I don't write any of that to incite feelings of guilt or whatever. I am just saying that this is the reality of what I am feeling right now. Somehow, I guess I feel like I could be used so much more over there or somewhere like that because there are so many who need love, who need compassion, who need the love of Christ in the midst of their desparity. Yes, there are so many here too who need that. There is just something different here. Go, and you will know.
Where does that leave me right now? It leaves me wrestling in myself. It leaves me asking God: "Where? When? How?" I am not going anywhere. Yet. I just know my heart (and my eyes) are weeping for those children. You can see some of them above.
I have been reading "A Long Way Gone: Memoirs of a Boy Soldier." It is pretty timely. I haven't seen the brutality this book explains, however my heart aches with the imagination of it. I know many in Haiti have experienced similar things in their lifetime. To think there are so many children who live in a such a state: poverty, separation, hunger, violence, abuse.
What am I going to do about it? What is Christ calling me to do about it?
I do know something... I know Christ is calling me to see youth come into the fullness of Christ. And I think of my dear dear friend in Haiti named Wilfet. Wilfet is 19 years old, and very much on his own in life. He came to Christ through Camp Hope, the camp my sister and I started last summer. He worked for us as a camp counselor last summer and this summer. Through this time, he has become like a brother to me and to my sister. Each day this past month, we sat with Wilfet studying English and Creole, and we would talk about Christ and how to grow in Him. Every day!! My favorite time of day was just sitting there with him and discussing life. I really believe Wilfet's life is being transformed through the love of Christ. That he has a hope and future even though he has a hard set of cards.

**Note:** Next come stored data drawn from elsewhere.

Relaxed structures: Nb4AsP3

In Nb4AsP3, a fraction x of the Nb atoms was replaced by Ta. Every composition used one cell of 8 atoms with 4 of these sites, and the atoms and the lattice relaxed.

Nb4AsP3 (Cm), relaxed in SOGGA (VASP):
{"group": "Cm", "cell": {"a": 11.77, "b": 3.326, "c": 6.719, "beta": 106.57}, "sites": [["As", "2a", 0.0805, 0, 0.5402], ["Nb", "2a", 0.2518, 0, 0.8792], ["Nb", "2a", 0.253, 0, 0.3732], ["Nb", "2a", 0.4979, 0, 0.7582], ["Nb", "2a", 0.499, 0, 0.2404], ["P", "2a", 0.0842, 0, 0.0421], ["P", "2a", 0.3312, 0.5, 0.6666], ["P", "2a", 0.3328, 0.5, 0.1653]]}

Nb4AsP3 (Cm), relaxed in r2SCAN+SOC (our DFT code):
{"group": "Cm", "cell": {"a": 12.012, "b": 3.357, "c": 6.766, "beta": 106.34}, "sites": [["As", "2a", 0.0811, 0, 0.5406], ["Nb", "2a", 0.2514, 0, 0.879], ["Nb", "2a", 0.2524, 0, 0.3728], ["Nb", "2a", 0.4975, 0, 0.7575], ["Nb", "2a", 0.4984, 0, 0.2406], ["P", "2a", 0.0844, 0, 0.0422], ["P", "2a", 0.3319, 0.5, 0.6669], ["P", "2a", 0.3333, 0.5, 0.1657]]}

Nb4AsP3 (Cm), relaxed in HSE06 (our DFT code):
{"group": "Cm", "cell": {"a": 11.908, "b": 3.336, "c": 6.734, "beta": 106.4}, "sites": [["As", "2a", 0.081, 0, 0.5405], ["Nb", "2a", 0.2514, 0, 0.8789], ["Nb", "2a", 0.2525, 0, 0.3729], ["Nb", "2a", 0.4977, 0, 0.7576], ["Nb", "2a", 0.4986, 0, 0.2407], ["P", "2a", 0.0843, 0, 0.0422], ["P", "2a", 0.3318, 0.5, 0.6668], ["P", "2a", 0.3331, 0.5, 0.1656]]}

Nb4AsP3 (Cm), relaxed in HSE03 (our DFT code):
{"group": "Cm", "cell": {"a": 11.914, "b": 3.339, "c": 6.74, "beta": 106.41}, "sites": [["As", "2a", 0.081, 0, 0.5405], ["Nb", "2a", 0.2514, 0, 0.8789], ["Nb", "2a", 0.2525, 0, 0.3729], ["Nb", "2a", 0.4977, 0, 0.7577], ["Nb", "2a", 0.4986, 0, 0.2406], ["P", "2a", 0.0844, 0, 0.0422], ["P", "2a", 0.3318, 0.5, 0.6668], ["P", "2a", 0.3331, 0.5, 0.1656]]}

TaNb3AsP3 (Cm), relaxed in PBEsol (our DFT code):
{"group": "Cm", "cell": {"a": 11.845, "b": 3.337, "c": 6.72, "beta": 106.49}, "sites": [["As", "2a", 0.4194, 0.5, 0.4595], ["Nb", "2a", 0.0025, 0.5, 0.2423], ["Nb", "2a", 0.2471, 0.5, 0.6265], ["Nb", "2a", 0.2483, 0.5, 0.1211], ["P", "2a", 0.1666, 0, 0.8341], ["P", "2a", 0.1687, 0, 0.3332], ["P", "2a", 0.4157, 0.5, 0.9577], ["Ta", "2a", 0.0013, 0.5, 0.7603]]}

TaNb3AsP3 (Cm), relaxed in SOGGA (VASP):
{"group": "Cm", "cell": {"a": 11.777, "b": 3.328, "c": 6.707, "beta": 106.56}, "sites": [["As", "2a", 0.4194, 0.5, 0.4593], ["Nb", "2a", 0.0023, 0.5, 0.242], ["Nb", "2a", 0.247, 0.5, 0.6265], ["Nb", "2a", 0.2482, 0.5, 0.121], ["P", "2a", 0.1669, 0, 0.8343], ["P", "2a", 0.1689, 0, 0.3333], ["P", "2a", 0.4156, 0.5, 0.958], ["Ta", "2a", 0.0011, 0.5, 0.7604]]}

TaNb3AsP3 (Cm), relaxed in HSE06 (our DFT code):
{"group": "Cm", "cell": {"a": 11.913, "b": 3.338, "c": 6.722, "beta": 106.4}, "sites": [["As", "2a", 0.4189, 0.5, 0.4591], ["Nb", "2a", 0.0025, 0.5, 0.2426], ["Nb", "2a", 0.2475, 0.5, 0.6266], ["Nb", "2a", 0.2486, 0.5, 0.1214], ["P", "2a", 0.1666, 0, 0.834], ["P", "2a", 0.1683, 0, 0.333], ["P", "2a", 0.4155, 0.5, 0.9578], ["Ta", "2a", 0.0014, 0.5, 0.7601]]}

TaNb3AsP3 (Cm), relaxed in HSE03 (our DFT code):
{"group": "Cm", "cell": {"a": 11.918, "b": 3.341, "c": 6.728, "beta": 106.41}, "sites": [["As", "2a", 0.419, 0.5, 0.4591], ["Nb", "2a", 0.0026, 0.5, 0.2425], ["Nb", "2a", 0.2475, 0.5, 0.6266], ["Nb", "2a", 0.2486, 0.5, 0.1214], ["P", "2a", 0.1665, 0, 0.8341], ["P", "2a", 0.1684, 0, 0.3331], ["P", "2a", 0.4155, 0.5, 0.9578], ["Ta", "2a", 0.0015, 0.5, 0.7602]]}

Ta2Nb2AsP3 (Cm), relaxed in PBEsol (our DFT code):
{"group": "Cm", "cell": {"a": 11.84, "b": 3.331, "c": 6.719, "beta": 106.49}, "sites": [["As", "2a", 0.419, 0.5, 0.4594], ["Nb", "2a", 0.0014, 0.5, 0.7591], ["Nb", "2a", 0.2482, 0.5, 0.1206], ["P", "2a", 0.1671, 0, 0.8344], ["P", "2a", 0.1682, 0, 0.3335], ["P", "2a", 0.4158, 0.5, 0.958], ["Ta", "2a", 0.0024, 0.5, 0.2421], ["Ta", "2a", 0.2474, 0.5, 0.6275]]}

Ta2Nb2AsP3 (Cm), relaxed in SOGGA (VASP):
{"group": "Cm", "cell": {"a": 11.777, "b": 3.323, "c": 6.709, "beta": 106.55}, "sites": [["As", "2a", 0.0808, 0, 0.5402], ["Nb", "2a", 0.2518, 0, 0.8794], ["Nb", "2a", 0.4987, 0, 0.2407], ["P", "2a", 0.0843, 0, 0.0423], ["P", "2a", 0.3315, 0.5, 0.6668], ["P", "2a", 0.3329, 0.5, 0.1651], ["Ta", "2a", 0.2529, 0, 0.3727], ["Ta", "2a", 0.4977, 0, 0.7582]]}

Ta2Nb2AsP3 (Cm), relaxed in r2SCAN+SOC (our DFT code):
{"group": "Cm", "cell": {"a": 11.983, "b": 3.349, "c": 6.747, "beta": 106.36}, "sites": [["As", "2a", 0.4185, 0.5, 0.459], ["Nb", "2a", 0.0018, 0.5, 0.759], ["Nb", "2a", 0.2483, 0.5, 0.1206], ["P", "2a", 0.1671, 0, 0.8337], ["P", "2a", 0.1675, 0, 0.3338], ["P", "2a", 0.4158, 0.5, 0.9582], ["Ta", "2a", 0.0026, 0.5, 0.2426], ["Ta", "2a", 0.248, 0.5, 0.6278]]}

Ta2Nb2AsP3 (Cm), relaxed in HSE06 (our DFT code):
{"group": "Cm", "cell": {"a": 11.909, "b": 3.333, "c": 6.725, "beta": 106.39}, "sites": [["As", "2a", 0.0814, 0, 0.5406], ["Nb", "2a", 0.2515, 0, 0.8793], ["Nb", "2a", 0.4984, 0, 0.2412], ["P", "2a", 0.0843, 0, 0.0422], ["P", "2a", 0.3321, 0.5, 0.6669], ["P", "2a", 0.3331, 0.5, 0.1653], ["Ta", "2a", 0.2522, 0, 0.3722], ["Ta", "2a", 0.4976, 0, 0.7576]]}

Ta2Nb2AsP3 (Cm), relaxed in HSE03 (our DFT code):
{"group": "Cm", "cell": {"a": 11.914, "b": 3.336, "c": 6.731, "beta": 106.4}, "sites": [["As", "2a", 0.0814, 0, 0.5406], ["Nb", "2a", 0.2515, 0, 0.8793], ["Nb", "2a", 0.4984, 0, 0.241], ["P", "2a", 0.0843, 0, 0.0422], ["P", "2a", 0.3321, 0.5, 0.6669], ["P", "2a", 0.3331, 0.5, 0.1654], ["Ta", "2a", 0.2522, 0, 0.3722], ["Ta", "2a", 0.4976, 0, 0.7576]]}

Ta3NbAsP3 (Cm), relaxed in PBEsol (our DFT code):
{"group": "Cm", "cell": {"a": 11.84, "b": 3.331, "c": 6.707, "beta": 106.47}, "sites": [["As", "2a", 0.419, 0.5, 0.4593], ["Nb", "2a", 0.2483, 0.5, 0.1209], ["P", "2a", 0.1667, 0, 0.8342], ["P", "2a", 0.1683, 0, 0.3334], ["P", "2a", 0.4157, 0.5, 0.9578], ["Ta", "2a", 0.0015, 0.5, 0.7599], ["Ta", "2a", 0.0026, 0.5, 0.2422], ["Ta", "2a", 0.2474, 0.5, 0.6271]]}

Ta3NbAsP3 (Cm), relaxed in SOGGA (VASP):
{"group": "Cm", "cell": {"a": 11.783, "b": 3.325, "c": 6.698, "beta": 106.53}, "sites": [["As", "2a", 0.4191, 0.5, 0.4593], ["Nb", "2a", 0.2482, 0.5, 0.1208], ["P", "2a", 0.1669, 0, 0.8347], ["P", "2a", 0.1686, 0, 0.3332], ["P", "2a", 0.4156, 0.5, 0.9578], ["Ta", "2a", 0.0014, 0.5, 0.76], ["Ta", "2a", 0.0025, 0.5, 0.2419], ["Ta", "2a", 0.2472, 0.5, 0.627]]}

Ta3NbAsP3 (Cm), relaxed in HSE06 (our DFT code):
{"group": "Cm", "cell": {"a": 11.913, "b": 3.335, "c": 6.714, "beta": 106.38}, "sites": [["As", "2a", 0.4186, 0.5, 0.459], ["Nb", "2a", 0.2486, 0.5, 0.121], ["P", "2a", 0.1666, 0, 0.8344], ["P", "2a", 0.1681, 0, 0.333], ["P", "2a", 0.4156, 0.5, 0.9578], ["Ta", "2a", 0.0016, 0.5, 0.7596], ["Ta", "2a", 0.0027, 0.5, 0.2426], ["Ta", "2a", 0.2478, 0.5, 0.6273]]}

Ta3NbAsP3 (Cm), relaxed in HSE03 (our DFT code):
{"group": "Cm", "cell": {"a": 11.918, "b": 3.338, "c": 6.719, "beta": 106.39}, "sites": [["As", "2a", 0.4186, 0.5, 0.459], ["Nb", "2a", 0.2485, 0.5, 0.121], ["P", "2a", 0.1666, 0, 0.8344], ["P", "2a", 0.1681, 0, 0.3331], ["P", "2a", 0.4156, 0.5, 0.9578], ["Ta", "2a", 0.0017, 0.5, 0.7597], ["Ta", "2a", 0.0027, 0.5, 0.2425], ["Ta", "2a", 0.2477, 0.5, 0.6273]]}

Ta4AsP3 (Cm), relaxed in PBEsol (our DFT code):
{"group": "Cm", "cell": {"a": 11.834, "b": 3.326, "c": 6.708, "beta": 106.45}, "sites": [["As", "2a", 0.0809, 0, 0.5405], ["P", "2a", 0.0846, 0, 0.0423], ["P", "2a", 0.3317, 0.5, 0.6668], ["P", "2a", 0.3332, 0.5, 0.1657], ["Ta", "2a", 0.2516, 0, 0.8791], ["Ta", "2a", 0.2526, 0, 0.3729], ["Ta", "2a", 0.4975, 0, 0.7583], ["Ta", "2a", 0.4985, 0, 0.2398]]}

Ta4AsP3 (Cm), relaxed in SOGGA (VASP):
{"group": "Cm", "cell": {"a": 11.784, "b": 3.32, "c": 6.701, "beta": 106.5}, "sites": [["As", "2a", 0.0807, 0, 0.5404], ["P", "2a", 0.0846, 0, 0.0423], ["P", "2a", 0.3315, 0.5, 0.6667], ["P", "2a", 0.3331, 0.5, 0.1655], ["Ta", "2a", 0.2517, 0, 0.8791], ["Ta", "2a", 0.2528, 0, 0.373], ["Ta", "2a", 0.4976, 0, 0.7585], ["Ta", "2a", 0.4986, 0, 0.2396]]}

Ta4AsP3 (Cm), relaxed in r2SCAN+SOC (our DFT code):
{"group": "Cm", "cell": {"a": 11.953, "b": 3.341, "c": 6.728, "beta": 106.33}, "sites": [["As", "2a", 0.0813, 0, 0.5407], ["P", "2a", 0.0846, 0, 0.0423], ["P", "2a", 0.3321, 0.5, 0.6669], ["P", "2a", 0.3334, 0.5, 0.1658], ["Ta", "2a", 0.2514, 0, 0.8791], ["Ta", "2a", 0.2523, 0, 0.3726], ["Ta", "2a", 0.4972, 0, 0.758], ["Ta", "2a", 0.4982, 0, 0.2398]]}

Ta4AsP3 (Cm), relaxed in HSE06 (our DFT code):
{"group": "Cm", "cell": {"a": 11.909, "b": 3.331, "c": 6.717, "beta": 106.36}, "sites": [["As", "2a", 0.0812, 0, 0.5406], ["P", "2a", 0.0846, 0, 0.0424], ["P", "2a", 0.332, 0.5, 0.6669], ["P", "2a", 0.3334, 0.5, 0.1657], ["Ta", "2a", 0.2513, 0, 0.8789], ["Ta", "2a", 0.2523, 0, 0.3728], ["Ta", "2a", 0.4974, 0, 0.7579], ["Ta", "2a", 0.4983, 0, 0.2401]]}

Ta4AsP3 (Cm), relaxed in HSE03 (our DFT code):
{"group": "Cm", "cell": {"a": 11.914, "b": 3.333, "c": 6.722, "beta": 106.37}, "sites": [["As", "2a", 0.0812, 0, 0.5406], ["P", "2a", 0.0846, 0, 0.0424], ["P", "2a", 0.332, 0.5, 0.6669], ["P", "2a", 0.3334, 0.5, 0.1658], ["Ta", "2a", 0.2513, 0, 0.879], ["Ta", "2a", 0.2523, 0, 0.3728], ["Ta", "2a", 0.4974, 0, 0.7579], ["Ta", "2a", 0.4983, 0, 0.24]]}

As I am writing all of this, I think of this verse for those children and youth: "We now have this light shining in our hearts, but we ourselves are like fragile clay jars containing this great treasure. This makes it clear that our great power is from God, not from ourselves. We are pressed on every side by troubles, but we are not crushed. We are perplexed, but not driven to despair. We are hunted down, but never abandoned by God." 2 Corinthians 4:7-9. This verse gives me hope for the Wilfet's of this world, and it motivates me for those like him to know of this light shining in their hearts in the midst of the darkness.